Focussing on different concepts and constructions of beginnings, the interdisciplinary research unit Beginnings in/of Modernity explores processes of modernity in terms of cultural discourses, genres und texts from the 18th to the 20th century, including investigations of beginnings in pre-modern and ancient times. This approach concentrates on the various concepts, semantics and formal devices that are used to shape different functions of beginnings and aims at analysing the role which the concept of beginning plays within self-descriptions of modernity.

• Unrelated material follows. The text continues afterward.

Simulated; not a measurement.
{"formula": "Ti2Fe4GaAl", "space_group": "P4/mmm", "property": "electric field gradients and quadrupole couplings", "method": {"name": "r²SCAN", "program": "dft", "known_error": "In our tests on 74 crystals, none a known magnet or with a U, 83 quadrupole couplings lay typically 10% from the measured ones, but small ones can be far off, and in four salts with nearly degenerate d orbitals Fe's Mössbauer splittings were mostly 1.6 to 3 times too large."}, "notes": ["The gradients are for atoms at rest. Vzz is the tensor's principal value of largest size. A coupling is the size of eQVzz/h, for the isotope's tabulated quadrupole moment Q (Stone, IAEA, INDC(NDS)-0833, 2021). A site's number counts its element's sites in the structure's order.", "The remaining notes are on the crystal's structure and ground state.", "r²SCAN puts the magnetic metals Cr, Fe and Co too low in energy beside many of their compounds, so one that has been made can seem unstable, most of all where that element is among its competing phases.", "r²SCAN can give a metal moments that are too large, or that the real one lacks, and can choose the wrong order."], "caution": "Some of these results are doubtful; see the notes after them.", "values": {"sites": {"Ti1": {"Vzz_1e21_V_per_m2": 1.74, "asymmetry": 0.23, "isotope": "49Ti", "quadrupole_coupling_size_MHz": 10.4, "highest_NQR_line_MHz": 2.22}, "Ti2": {"Vzz_1e21_V_per_m2": -1.27, "asymmetry": 0.28, "isotope": "49Ti", "quadrupole_coupling_size_MHz": 7.6, "highest_NQR_line_MHz": 1.62}, "Fe": {"Vzz_1e21_V_per_m2": -2.47, "asymmetry": 0.92}, "Ga": {"Vzz_1e21_V_per_m2": 0.37, "asymmetry": 0.79, "isotope": "69Ga", "quadrupole_coupling_size_MHz": 1.54, "highest_NQR_line_MHz": 0.849}, "Al": {"Vzz_1e21_V_per_m2": 0.35, "asymmetry": 0.99, "isotope": "27Al", "quadrupole_coupling_size_MHz": 1.25, "highest_NQR_line_MHz": 0.332}}}, "structure": {"cell": {"a": 4.137, "c": 5.778}, "sites": [["Ti", "1a", 0, 0, 0], ["Ti", "1d", 0.5, 0.5, 0.5], ["Fe", "4i", 0, 0.5, 0.2487], ["Ga", "1b", 0, 0, 0.5], ["Al", "1c", 0.5, 0.5, 0]], "relaxed_in": "r²SCAN", "starting_structure": "a calculated one from the Open Quantum Materials Database"}, "ground_state": {"method": "r²SCAN", "program": "dft", "energy_above_hull_meV_per_atom": 88, "magnetic_order": "ferromagnetic"}, "notes_on_the_results": {"notes": ["By Löwdin's projections, Al's p orbital along the axis of Vzz holds 0.92 electrons, and the two across it 0.93 each on average. These counts move charge from anions to cations, so they compare only between sites with like neighbours, and to about 0.03 electron. In our tests an imbalance of under 0.2 electron followed the gradient poorly.", "At Ti1, Ti2, Fe and Ga, a coarser mesh of k-points may change the gradient by up to a quarter, or by 0.04 × 10²¹ V/m² where it is small.", "The gradients are those of the magnetic state, whose order, uneven filling of the orbitals or slight distortion can give a site a gradient or an asymmetry that the structure's symmetry forbids. Where it makes a site's atoms differ, the largest is given. Vzz runs from −2.47 to −0.76 at Fe. An NQR line leaves out the hyperfine field of that order, which would split it.", "Where the asymmetry is near 1, Vzz's sign and axis say little.", "The remaining notes are on the crystal's structure and ground state.", "In its magnetic order, a distortion shifts atoms by up to 0.07 Å, which is averaged out in the structure that is given."]}, "run_times": {"this_property": ["r²SCAN single point with electric field gradients, 2 runs (16 atoms, spin-polarised): 79 s (432 k-points) and 2.3 min (972 k-points) on 16 vCPUs (AMD EPYC).", "r²SCAN single point (16 atoms, 432 k-points, spin-polarised): 87 s on 16 vCPUs (AMD EPYC).", "Together these used 81 vCPU-minutes."]}}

The collaboration of the individual research groups is based on five general topics which do not only conceive of beginnings as formative devices for cultural and textual practices, but can also be held accountable for the specific tensions within the process of modernization which narratives of modernity often fail to grasp:

  • How is the modern fascination with origins related to the modern narrative of disenchantment and demythologization of the world?
  • In how far can contingency be considered a key trope of beginning(s)?
  • In what ways are the modern concepts of innovation and invention, and its paradoxical entanglements with the old and the  new, connected to the problem of beginning?
  • What is the temporal structure of beginnings, and what are the specific concepts of time they are based on?
  • Finally, are there specific characteristics of beginnings in literary texts, and is literature,  compared to other orders of knowledge, endowed with an epistemological privilege concerning its aesthetic performance and its perception of beginnings?

The research unit comprises the following subject areas: American literature, Comparative literature, English literature, French literature, German literature, Nordic literature, philosophy, Slavic literature, and theology.